◆ Problem description
From the silver correspondence, list in order every sentence that contains the abbreviation "CFTC", quoting each in full.

◆ Text passage
I have received many letters from you in the past year
which contain numerous allegations of improper conduct by many persons,
yet I have not seen any description of what your personal interest is in
the matter of silver prices. That would be a letter I'd be interested in
reading. Please be specific and truthful. Of course, it would be your
right to decline to answer, but if that is your decision, please remove me
from your mailing list of future letters of complaint.
Best regards,
Neal Wolkoff
* * * * *
Dear Mr. Wolkoff,
The answer to all your questions is yes, I have a
financial interest in COMEX silver. But only in a totalitarian regime,
does someone asking legitimate questions of an institution face personal
intimidation, rather than legitimate answers. What difference does my
personal interest matter in determining the legitimacy of my allegations?
I have done more to promote silver, and COMEX warehouse receipts, as a
long-term investment, than anyone else in the world. As a result of my
writings, many thousands of individual investors have purchased silver,
including COMEX warehouse receipts. As a result, I am very concerned about
the continued manipulation in silver prices by the big COMEX insiders.
These legitimate investors, and our vital producers of silver have lost
hundreds of millions of dollars as a result of the continued manipulation
on your Exchange.
You can end this confrontation simply and quickly, not
by trying to intimidate me, but by opening up your books, as President
Bush has declared. Why are you defending the rich and powerful, and not
the ordinary investor and regular members of your Exchange? Tell the
public why you don't have legitimate speculative positions limits in
silver. Tell the public just who are the 4 or less, and 8 or less largest
traders. Show the public just how much real silver or bona fide 12 month
hedging agreements backed the 4 or less largest traders' 260 million ounce
net short position, and why they should be considered hedgers, and not
speculators.. Explain to the public how the big speculators (the technical
funds and dealers pretending to be hedgers), trading hundreds of millions
of ounces of silver, that they don't have and can't get, are not
controlling prices, instead of just discovering prices.
In case you hadn't noticed, we are in a new age of
institutional transparency and disclosure, with recently legislated
toughened criminal penalties for corporate fraud. I am sure Congress does
not intend to exempt commodity price manipulation and it would not
surprise me if Congress holds hearings on this silver matter.
Sincerely,
Ted Butler
* * * * *
I think you should forward the information of your
financial interest to the CFTC. It is always a risk giving any one market
participant inside information about other market participants, because
that information might be used for an improper advantage. I will leave
that judgement to the CFTC. Right now, we comply with the rules as they
are, and have a public interest duty to assure that the markets are not
manipulated. The CFTC oversees our fulfillment of that duty. If we have
not fulfilled our responsibility, the CFTC can and will sanction us.
Finally, I believe that you
should have disclosed your financial interest long ago. It seems clear
that you will benefit personally from any action taken to raise silver
prices as a result of your complaints. You should have disclosed that
interest, in my view, and by failing to do so you have lost your
credibility as a complainant.
At this time, please remove me
from your mailing list.

◆ Data excerpt
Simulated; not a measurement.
{"material": "P6₃/mmc K₃Sb(10-10) on F-43m GaSb(110)", "family": "junctions of semiconductors and insulators", "design": {"substrate": "GaSb", "film": "K3Sb", "fit": 1}, "method": "One abrupt interface between two stoichiometric slabs in vacuum, at 0 K, with the film strained to the substrate. Indices are on the axes of each space group's standard setting. Each crystal was relaxed beforehand in r²SCAN+rVV10 in VASP. The learned potential PET-MAD ranked its faces and endings, and with D3 chose the arrangement, and but for magnetic metals and some other magnets set the film's thinning and inner displacements and each slab's far face, which DFT holds as they are. r²SCAN+rVV10 in our DFT code (PAW, 480 eV, dipole correction) relaxed up to 6 Å on each side of the interface, and the same atoms of each slab alone, for up to three pairs of endings. The values are those of the pair with the highest work of separation less the cost of its two cuts, which is the potential's less what the bare slabs gain in DFT. Band edges are those of the unstrained bulk crystals in HSE06, plus any spin–orbit shift from r²SCAN in VASP, lined up by the atoms' potentials in each slab's middle, and followed to the interface along any field there.", "check_against_measurements": {"summary": "The valence offsets were compared with published measurements on 103 pairs, whatever face was measured, and the conduction offsets on 40, many of them derived from measured gaps. They were 0.91 and 0.93 eV off (root mean square). Half of the valence offsets were within 0.38 eV, but 19 missed by over 1 eV, and the worst by 3.9 eV. Sorted afterwards, those with a face that is said to be made neutral by a partly filled plane, or with a warning of a field, did no better than predicting no change, and those with a gap of over 6 eV were about 1.2 eV off. The work and the dipole are unchecked. About a fifth of the library was added after this comparison: most of its magnets, ordered alloys and semimetals, every crystal of over 24 atoms, and those with Pr, Nd or a noble gas.", "properties": {"valence offset": {"bar": "missed, with a mean error in a change of 0.92 eV, against a bar of 0.35 and 1.76 for predicting no change", "least_change_taken_as_resolved": "0.95 eV"}, "conduction offset": {"bar": "missed, with a mean error in a change of 0.70 eV, against a bar of 0.35 and 1.42 for predicting no change", "least_change_taken_as_resolved": "0.95 eV"}}}, "known_limit": "Our DFT code often warns that a k-mesh, which is shifted off Γ, lacks the crystal's symmetry. For 107 bulk crystals with that warning, the HSE06 gaps were within 0.1 eV of VASP's. Its effect on the slabs is untested.", "warnings": ["Nothing tests how far the two crystals would react in time, or whether this interface could be grown. Other faces, endings or oxygen contents can give very different values."], "caution": "Some of these results are doubtful; see the notes after them.", "substrate": {"formula": "GaSb", "space_group": "F-43m", "lattice_lengths_A": [6.11, 6.11, 6.11], "face": "(110)", "cells_in_the_ending": 1, "outer_planes_before_relaxing": "GaSb, GaSb at 2.2 Å", "on_the_relaxed_bare_face": "each element's outermost atom lies at a depth of 0.0 Å for Sb and 0.8 Å for Ga", "hse06_gap_eV": 0.61, "r2scan_rvv10_gap_without_spin_orbit_coupling_eV": 0.49, "spin_orbit_coupling_included": true, "bare_ionisation_energy_eV": 4.56, "bare_electron_affinity_eV": 3.95}, "film": {"formula": "K3Sb", "space_group": "P6_3/mmc", "lattice_lengths_A": [6.03, 6.03, 10.693], "face": "(10-10)", "cells_in_the_ending": 1, "outer_planes_before_relaxing": "K, K₂Sb at 1.7 Å (the cut goes through a plane of K₂, and leaves it partly filled, with K)", "on_the_relaxed_bare_face": "each element's outermost atom lies at a depth of 0.0 Å for K and 1.8 Å for Sb", "note": "The lattice lengths are the unstrained crystal's, and the bare levels the strained film's.", "hse06_gap_eV": 0.87, "r2scan_rvv10_gap_without_spin_orbit_coupling_eV": 0.79, "spin_orbit_coupling_included": true, "bare_ionisation_energy_eV": 2.62, "bare_electron_affinity_eV": 1.75}, "fit": "2 cells of K₃Sb(10-10) on 5 of GaSb(110), with [1-210] along [001], in 132.0 Å² and 190 atoms; the film is strained by +1.3% and +1.0% in the plane and −0.5% along its normal", "values": {"valence_offset_eV": 0.01, "conduction_offset_eV": 0.27, "work_of_separation_J_per_m2": 0.52, "shortest_distance_across_A": 2.72, "interface_dipole_eV": -1.92, "alignment": "between types I and II, as the two valence edges are nearly level"}, "standard_errors": {}, "definitions": {"valence_offset_eV": "The film's valence edge less the substrate's.", "conduction_offset_eV": "The film's conduction edge less the substrate's.", "work_of_separation_J_per_m2": "The energy to part the interface into two relaxed slabs, with the film still strained.", "shortest_distance_across_A": "The shortest distance between an atom of the substrate and one of the film.", "interface_dipole_eV": "How far joining raises the film's levels against the substrate's, from where a common vacuum level puts them."}, "search": ["the learned potential PET-MAD, with D3's dispersion, relaxed 32 placings, and has a work of separation of 0.54 J/m² for this one", "GaSb ends, before relaxing and in one cell of its face, in GaSb, GaSb at 2.2 Å", "K₃Sb ends, before relaxing and in one cell of its face, in K, K₂Sb at 1.7 Å (the cut goes through a plane of K₂, and leaves it partly filled, with K)"], "other_endings": [], "bonding": "shortest distance across 2.72 Å (Sb–Ga, the film's atom first); contacts within 1.17 times their covalent radii and 0.7 Å of both atoms' shortest: Sb–Ga 0.8 per nm² at 2.72 Å, Sb–Sb 0.8 per nm² at 2.79 Å, K–Sb 9.1 per nm² at 3.18–3.78 Å, K–Ga 5.3 per nm² at 3.28–3.66 Å", "structure": {"cell_A": [[0.0, 6.11, 0.0], [-21.601, 0.0, 0.0], [0.0, 0.0, 64.0]], "symbols": "Ga Sb Ga Sb Ga Sb Ga Sb Ga Sb Ga Sb Ga Sb Ga Sb Ga Sb Ga Sb Ga Sb Ga Sb Ga Sb Ga Sb Ga Sb Ga Sb Ga Sb Ga Sb Ga Sb Ga Sb Ga Sb Ga Sb Ga Sb Ga Sb Ga Sb Ga Sb Ga Sb Ga Sb Ga Sb Ga Sb Ga Sb Ga Sb Ga Sb Ga Sb Ga Sb Ga Sb Ga Sb Ga Sb Ga Sb Ga Sb Ga Sb Ga Sb Ga Sb Ga Sb Ga Sb Ga Sb Ga Sb Ga Sb Ga Sb Ga Sb Ga Sb Ga Sb Ga Sb Ga Sb Ga Sb K K K Sb K K Sb K K K K Sb K K Sb K K K K Sb K K Sb K K K K Sb K K Sb K K K K Sb K K Sb K K K K Sb K K Sb K K K K Sb K K Sb K K K K Sb K K Sb K K K K Sb K K Sb K K K K Sb K K Sb K", "substrate_atoms": 110, "positions_from_the_learned_potential_A": [[-12.97, 0.46, 8.13], [-15.13, 1.74, 7.35], [-15.12, 3.03, 9.69], [-12.96, 4.57, 9.82], [-17.28, 0.01, 11.96], [-15.12, 1.55, 11.92], [-15.12, 3.05, 14.1], [-17.28, 4.58, 14.1], [-17.28, 0.0, 16.26], [-15.12, 1.53, 16.26], [-15.12, 3.05, 18.42], [-17.28, 4.58, 18.42], [-17.28, 0.0, 20.58], [-15.12, 1.53, 20.58], [-15.12, 3.05, 22.74], [-17.28, 4.58, 22.74], [-17.29, 0.07, 24.79], [-15.16, 1.61, 24.94], [-15.25, 3.2, 27.11], [-17.39, 4.79, 27.0], [-17.93, 0.92, 28.52], [-15.42, 1.7, 29.35], [-8.65, 0.46, 8.13], [-10.81, 1.74, 7.35], [-10.8, 3.03, 9.69], [-8.64, 4.57, 9.82], [-12.96, 0.01, 11.96], [-10.8, 1.55, 11.92], [-10.8, 3.05, 14.1], [-12.96, 4.58, 14.1], [-12.96, 0.0, 16.26], [-10.8, 1.53, 16.26], [-10.8, 3.05, 18.42], [-12.96, 4.58, 18.42], [-12.96, 0.0, 20.58], [-10.8, 1.53, 20.58], [-10.8, 3.05, 22.74], [-12.96, 4.58, 22.74], [-12.99, 0.08, 24.86], [-10.8, 1.58, 24.95], [-10.78, 3.08, 27.17], [-13.0, 4.59, 26.99], [-13.22, 0.54, 28.53], [-11.08, 1.67, 29.41], [-4.33, 0.46, 8.13], [-6.49, 1.74, 7.35], [-6.48, 3.03, 9.69], [-4.32, 4.57, 9.82], [-8.64, 0.01, 11.96], [-6.48, 1.55, 11.92], [-6.48, 3.05, 14.1], [-8.64, 4.58, 14.1], [-8.64, 0.0, 16.26], [-6.48, 1.53, 16.26], [-6.48, 3.05, 18.42], [-8.64, 4.58, 18.42], [-8.64, 0.0, 20.58], [-6.48, 1.53, 20.58], [-6.48, 3.05, 22.74], [-8.64, 4.58, 22.74], [-8.67, 6.08, 24.99], [-6.51, 1.54, 24.93], [-6.57, 3.06, 27.1], [-8.67, 4.7, 27.33], [-8.7, 0.26, 29.64], [-6.33, 1.63, 29.3], [-0.01, 0.46, 8.13], [-2.17, 1.74, 7.35], [-2.16, 3.03, 9.69], [-21.6, 4.57, 9.82], [-4.32, 0.01, 11.96], [-2.16, 1.55, 11.92], [-2.16, 3.05, 14.1], [-4.32, 4.58, 14.1], [-4.32, 0.0, 16.26], [-2.16, 1.53, 16.26], [-2.16, 3.05, 18.42], [-4.32, 4.58, 18.42], [-4.32, 0.0, 20.58], [-2.16, 1.53, 20.58], [-2.16, 3.05, 22.74], [-4.32, 4.58, 22.74], [-4.32, 0.02, 24.88], [-2.11, 1.47, 24.92], [-2.08, 2.94, 27.13], [-4.28, 4.43, 26.94], [-4.28, 0.3, 28.57], [-2.15, 1.51, 29.45], [-17.29, 0.46, 8.13], [-19.45, 1.74, 7.35], [-19.44, 3.03, 9.69], [-17.28, 4.57, 9.82], [-21.6, 0.01, 11.96], [-19.44, 1.55, 11.92], [-19.44, 3.05, 14.1], [0.0, 4.58, 14.1], [0.0, 0.0, 16.26], [-19.44, 1.53, 16.26], [-19.44, 3.05, 18.42], [0.0, 4.58, 18.42], [0.0, 0.0, 20.58], [-19.44, 1.53, 20.58], [-19.44, 3.05, 22.74], [0.0, 4.58, 22.74], [-21.56, 5.98, 24.98], [-19.47, 1.5, 24.84], [-19.09, 2.74, 27.12], [-21.39, 4.33, 27.15], [-21.55, 0.17, 28.9], [-19.73, 1.05, 30.53], [-3.36, 6.1, 56.65], [-6.91, 3.03, 54.91], [-10.68, 3.03, 54.91], [-3.39, 3.04, 54.85], [-5.2, 6.09, 53.16], [-1.59, 6.09, 53.15], [-8.8, 6.09, 53.33], [-3.4, 3.03, 51.39], [-8.79, 3.03, 51.5], [-6.99, 6.08, 49.71], [-10.6, 6.08, 49.71], [-3.39, 6.08, 49.72], [-5.2, 3.03, 47.98], [-1.59, 3.03, 47.98], [-8.79, 3.03, 47.97], [-3.4, 6.08, 46.25], [-8.79, 6.08, 46.24], [-6.99, 3.03, 44.51], [-10.6, 3.03, 44.51], [-3.39, 3.03, 44.53], [-5.2, 6.08, 42.79], [-1.59, 6.09, 42.79], [-8.79, 6.08, 42.77], [-3.4, 3.03, 41.06], [-8.79, 3.03, 41.05], [-6.99, 6.08, 39.32], [-10.6, 6.08, 39.32], [-3.39, 6.08, 39.33], [-5.2, 3.03, 37.59], [-1.59, 3.03, 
water, or silicon with under four anions."], "this_stack": {"electron_barrier_ev": 0.128, "hole_barrier_ev": 4.173, "r2scan_gap_at_one_k_point_ev": 0.869}, "mean_of_all_stacks": {"electron_barrier_ev": 0.297, "hole_barrier_ev": 3.999, "percent_with_a_gap": 87.5}, "partly_crystallised": false, "strongest_bragg_peak_of_the_cations": 0.227, "closest_pair_across_without_hydrogen": {"atoms": "Se–O", "angstrom": 2.94}, "hydrogens_on_no_anion": 0, "oxygens_with_two_or_more_hydrogens": 0, "quench_ps": 13.8, "structure_from_learned_potential": {"lattice_angstrom": [[11.424, 0.0, 0.0], [-5.712, 9.894, 0.0], [0.0, 0.0, 26.344]], "sites_fractional": [["W", 0.1577, 0.6617, 0.0711], ["Se", 0.8253, 0.3276, 0.0072], ["Se", 0.8241, 0.3267, 0.1321], ["W", 0.3238, 0.9938, 0.0706], ["Se", 0.9921, 0.6616, 0.0072], ["Se", 0.9906, 0.662, 0.1331], ["W", 0.1579, 0.1612, 0.0706], ["Se", 0.8244, 0.8281, 0.0072], ["Se", 0.824, 0.8273, 0.1334], ["W", 0.325, 0.4942, 0.071], ["Se", 0.9919, 0.1615, 0.0071], ["Se", 0.9913, 0.1612, 0.1338], ["W", 0.49, 0.827, 0.0706], ["Se", 0.1587, 0.4954, 0.0084], ["Se", 0.1575, 0.4941, 0.134], ["W", 0.4904, 0.3274, 0.0702], ["Se", 0.158, 0.9947, 0.0073], ["Se", 0.1574, 0.9943, 0.1339], ["W", 0.657, 0.6609, 0.0701], ["Se", 0.324, 0.3278, 0.0073], ["Se", 0.3246, 0.3271, 0.1341], ["W", 0.8254, 0.9948, 0.0705], ["Se", 0.4901, 0.6611, 0.0072], ["Se", 0.4915, 0.6616, 0.1338], ["W", 0.6567, 0.1603, 0.0699], ["Se", 0.3231, 0.8264, 0.008], ["Se", 0.3248, 0.8284, 0.1344], ["W", 0.8244, 0.4954, 0.0699], ["Se", 0.4902, 0.1598, 0.0071], ["Se", 0.4912, 0.161, 0.1334], ["W", 0.9913, 0.8283, 0.0703], ["Se", 0.6572, 0.4941, 0.007], ["Se", 0.6569, 0.4944, 0.1328], ["W", 0.9924, 0.3275, 0.0704], ["Se", 0.6578, 0.9934, 0.0077], ["Se", 0.6574, 0.9946, 0.1331], ["O", 0.8176, 0.8331, 0.3277], ["O", 0.2337, 0.4662, 0.3888], ["O", 0.0289, 0.7254, 0.4854], ["Ti", 0.3962, 0.4237, 0.5129], ["O", 0.9522, 0.2042, 0.527], ["O", 0.6243, 0.3678, 0.5805], ["O", 0.4724, 0.9177, 0.9119], ["Al", 0.8879, 0.2943, 0.4905], ["Ti", 0.7243, 0.8729, 0.4863], ["O", 0.5638, 0.5464, 0.3562], ["Al", 0.9436, 0.4257, 0.7671], ["O", 0.6122, 0.516, 0.5052], ["O", 0.6221, 0.8573, 0.3509], ["Al", 0.1652, 0.5023, 0.8304], ["O", 0.2039, 0.8262, 0.7373], ["O", 0.3507, 0.1305, 0.3618], ["Ti", 0.6026, 0.2102, 0.5653], ["Al", 0.1021, 0.7287, 0.6856], ["Al", 0.0677, 0.2082, 0.6444], ["O", 0.6901, 0.695, 0.5972], ["Al", 0.7715, 0.9586,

◆ Answer below
- "I think you should forward the information of your financial interest to the CFTC."
- "I will leave that judgement to the CFTC."
- "The CFTC oversees our fulfillment of that duty."
- "If we have not fulfilled our responsibility, the CFTC can and will sanction us."